• **PROBLEM**
Look through the entries below and extract exactly the lines from the one containing "Within r2SCAN+rVV10, Ga2GeTe2" through the one containing "The (1 0 0)", ends included.

• **DATASET RECORDS**
----

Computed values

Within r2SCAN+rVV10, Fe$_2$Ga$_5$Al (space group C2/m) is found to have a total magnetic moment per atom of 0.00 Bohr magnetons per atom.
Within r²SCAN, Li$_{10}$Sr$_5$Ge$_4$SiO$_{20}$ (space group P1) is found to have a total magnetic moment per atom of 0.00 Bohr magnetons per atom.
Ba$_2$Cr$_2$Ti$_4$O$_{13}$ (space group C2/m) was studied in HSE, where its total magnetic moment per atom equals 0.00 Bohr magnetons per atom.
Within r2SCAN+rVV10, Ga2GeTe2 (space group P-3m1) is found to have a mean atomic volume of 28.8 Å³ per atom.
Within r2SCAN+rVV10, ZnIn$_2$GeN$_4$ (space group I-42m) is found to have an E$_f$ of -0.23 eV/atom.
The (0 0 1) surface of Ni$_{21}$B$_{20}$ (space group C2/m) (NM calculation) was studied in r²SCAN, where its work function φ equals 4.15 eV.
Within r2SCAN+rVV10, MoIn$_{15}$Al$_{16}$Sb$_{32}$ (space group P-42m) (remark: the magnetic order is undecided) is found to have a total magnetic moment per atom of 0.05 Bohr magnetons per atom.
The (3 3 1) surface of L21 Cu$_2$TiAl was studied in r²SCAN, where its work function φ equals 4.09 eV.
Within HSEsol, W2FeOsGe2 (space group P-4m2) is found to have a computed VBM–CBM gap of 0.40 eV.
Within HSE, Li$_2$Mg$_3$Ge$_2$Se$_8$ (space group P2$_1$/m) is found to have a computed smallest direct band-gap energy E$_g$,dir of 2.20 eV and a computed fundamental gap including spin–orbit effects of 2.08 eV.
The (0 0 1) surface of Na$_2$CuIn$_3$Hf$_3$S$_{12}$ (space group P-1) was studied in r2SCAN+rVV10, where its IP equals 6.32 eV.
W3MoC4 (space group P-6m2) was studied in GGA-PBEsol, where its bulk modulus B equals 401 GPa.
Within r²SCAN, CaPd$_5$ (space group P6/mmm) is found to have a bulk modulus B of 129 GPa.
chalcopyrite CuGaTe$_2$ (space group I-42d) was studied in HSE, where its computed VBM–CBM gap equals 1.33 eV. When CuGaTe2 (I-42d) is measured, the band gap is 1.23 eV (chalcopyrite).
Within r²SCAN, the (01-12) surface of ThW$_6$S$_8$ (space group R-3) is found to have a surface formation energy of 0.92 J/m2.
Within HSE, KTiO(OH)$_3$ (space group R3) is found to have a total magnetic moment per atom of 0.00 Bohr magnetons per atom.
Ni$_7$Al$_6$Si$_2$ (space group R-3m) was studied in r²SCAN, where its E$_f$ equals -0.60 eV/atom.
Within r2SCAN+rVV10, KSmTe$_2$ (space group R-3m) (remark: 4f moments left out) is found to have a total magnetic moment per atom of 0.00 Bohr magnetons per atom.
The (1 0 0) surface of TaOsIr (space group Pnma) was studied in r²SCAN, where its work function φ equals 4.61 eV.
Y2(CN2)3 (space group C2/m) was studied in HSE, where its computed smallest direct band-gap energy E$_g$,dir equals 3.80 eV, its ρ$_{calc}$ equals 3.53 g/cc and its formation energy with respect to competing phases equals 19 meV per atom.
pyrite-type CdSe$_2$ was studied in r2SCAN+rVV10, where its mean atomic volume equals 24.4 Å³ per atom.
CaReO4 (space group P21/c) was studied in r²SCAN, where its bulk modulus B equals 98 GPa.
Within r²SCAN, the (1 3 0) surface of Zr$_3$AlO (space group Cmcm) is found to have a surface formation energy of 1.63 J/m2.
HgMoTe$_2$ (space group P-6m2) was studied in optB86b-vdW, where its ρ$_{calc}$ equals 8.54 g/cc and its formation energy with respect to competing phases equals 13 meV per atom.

----

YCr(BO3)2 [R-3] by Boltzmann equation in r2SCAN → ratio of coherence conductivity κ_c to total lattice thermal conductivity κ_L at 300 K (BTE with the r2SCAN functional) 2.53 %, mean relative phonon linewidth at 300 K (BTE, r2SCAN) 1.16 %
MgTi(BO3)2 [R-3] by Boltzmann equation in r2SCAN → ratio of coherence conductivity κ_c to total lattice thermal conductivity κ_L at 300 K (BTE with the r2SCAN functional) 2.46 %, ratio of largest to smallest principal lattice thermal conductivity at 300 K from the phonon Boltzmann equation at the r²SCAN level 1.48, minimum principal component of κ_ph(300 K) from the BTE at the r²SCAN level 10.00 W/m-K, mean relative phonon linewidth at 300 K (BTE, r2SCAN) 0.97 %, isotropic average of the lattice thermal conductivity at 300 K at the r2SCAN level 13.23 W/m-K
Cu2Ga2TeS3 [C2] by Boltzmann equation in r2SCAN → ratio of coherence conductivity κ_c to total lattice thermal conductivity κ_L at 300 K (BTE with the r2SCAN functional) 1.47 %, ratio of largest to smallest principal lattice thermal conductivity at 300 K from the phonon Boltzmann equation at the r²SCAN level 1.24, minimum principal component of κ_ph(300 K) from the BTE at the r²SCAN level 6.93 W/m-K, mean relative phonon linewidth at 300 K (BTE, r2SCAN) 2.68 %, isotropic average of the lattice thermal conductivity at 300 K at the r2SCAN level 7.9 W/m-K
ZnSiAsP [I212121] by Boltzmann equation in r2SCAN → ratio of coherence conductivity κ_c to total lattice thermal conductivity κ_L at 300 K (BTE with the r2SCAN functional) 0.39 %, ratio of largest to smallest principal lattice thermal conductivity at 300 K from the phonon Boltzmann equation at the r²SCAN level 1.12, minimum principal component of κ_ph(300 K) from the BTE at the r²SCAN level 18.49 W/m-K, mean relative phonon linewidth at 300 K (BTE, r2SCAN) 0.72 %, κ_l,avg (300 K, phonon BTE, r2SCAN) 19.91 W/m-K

----

• **SOLUTION FOR THIS PROBLEM**
Within r2SCAN+rVV10, Ga2GeTe2 (space group P-3m1) is found to have a mean atomic volume of 28.8 Å³ per atom.
Within r2SCAN+rVV10, ZnIn$_2$GeN$_4$ (space group I-42m) is found to have an E$_f$ of -0.23 eV/atom.
The (0 0 1) surface of Ni$_{21}$B$_{20}$ (space group C2/m) (NM calculation) was studied in r²SCAN, where its work function φ equals 4.15 eV.
Within r2SCAN+rVV10, MoIn$_{15}$Al$_{16}$Sb$_{32}$ (space group P-42m) (remark: the magnetic order is undecided) is found to have a total magnetic moment per atom of 0.05 Bohr magnetons per atom.
The (3 3 1) surface of L21 Cu$_2$TiAl was studied in r²SCAN, where its work function φ equals 4.09 eV.
Within HSEsol, W2FeOsGe2 (space group P-4m2) is found to have a computed VBM–CBM gap of 0.40 eV.
Within HSE, Li$_2$Mg$_3$Ge$_2$Se$_8$ (space group P2$_1$/m) is found to have a computed smallest direct band-gap energy E$_g$,dir of 2.20 eV and a computed fundamental gap including spin–orbit effects of 2.08 eV.
The (0 0 1) surface of Na$_2$CuIn$_3$Hf$_3$S$_{12}$ (space group P-1) was studied in r2SCAN+rVV10, where its IP equals 6.32 eV.
W3MoC4 (space group P-6m2) was studied in GGA-PBEsol, where its bulk modulus B equals 401 GPa.
Within r²SCAN, CaPd$_5$ (space group P6/mmm) is found to have a bulk modulus B of 129 GPa.
chalcopyrite CuGaTe$_2$ (space group I-42d) was studied in HSE, where its computed VBM–CBM gap equals 1.33 eV. When CuGaTe2 (I-42d) is measured, the band gap is 1.23 eV (chalcopyrite).
Within r²SCAN, the (01-12) surface of ThW$_6$S$_8$ (space group R-3) is found to have a surface formation energy of 0.92 J/m2.
Within HSE, KTiO(OH)$_3$ (space group R3) is found to have a total magnetic moment per atom of 0.00 Bohr magnetons per atom.
Ni$_7$Al$_6$Si$_2$ (space group R-3m) was studied in r²SCAN, where its E$_f$ equals -0.60 eV/atom.
Within r2SCAN+rVV10, KSmTe$_2$ (space group R-3m) (remark: 4f moments left out) is found to have a total magnetic moment per atom of 0.00 Bohr magnetons per atom.
The (1 0 0) surface of TaOsIr (space group Pnma) was studied in r²SCAN, where its work function φ equals 4.61 eV.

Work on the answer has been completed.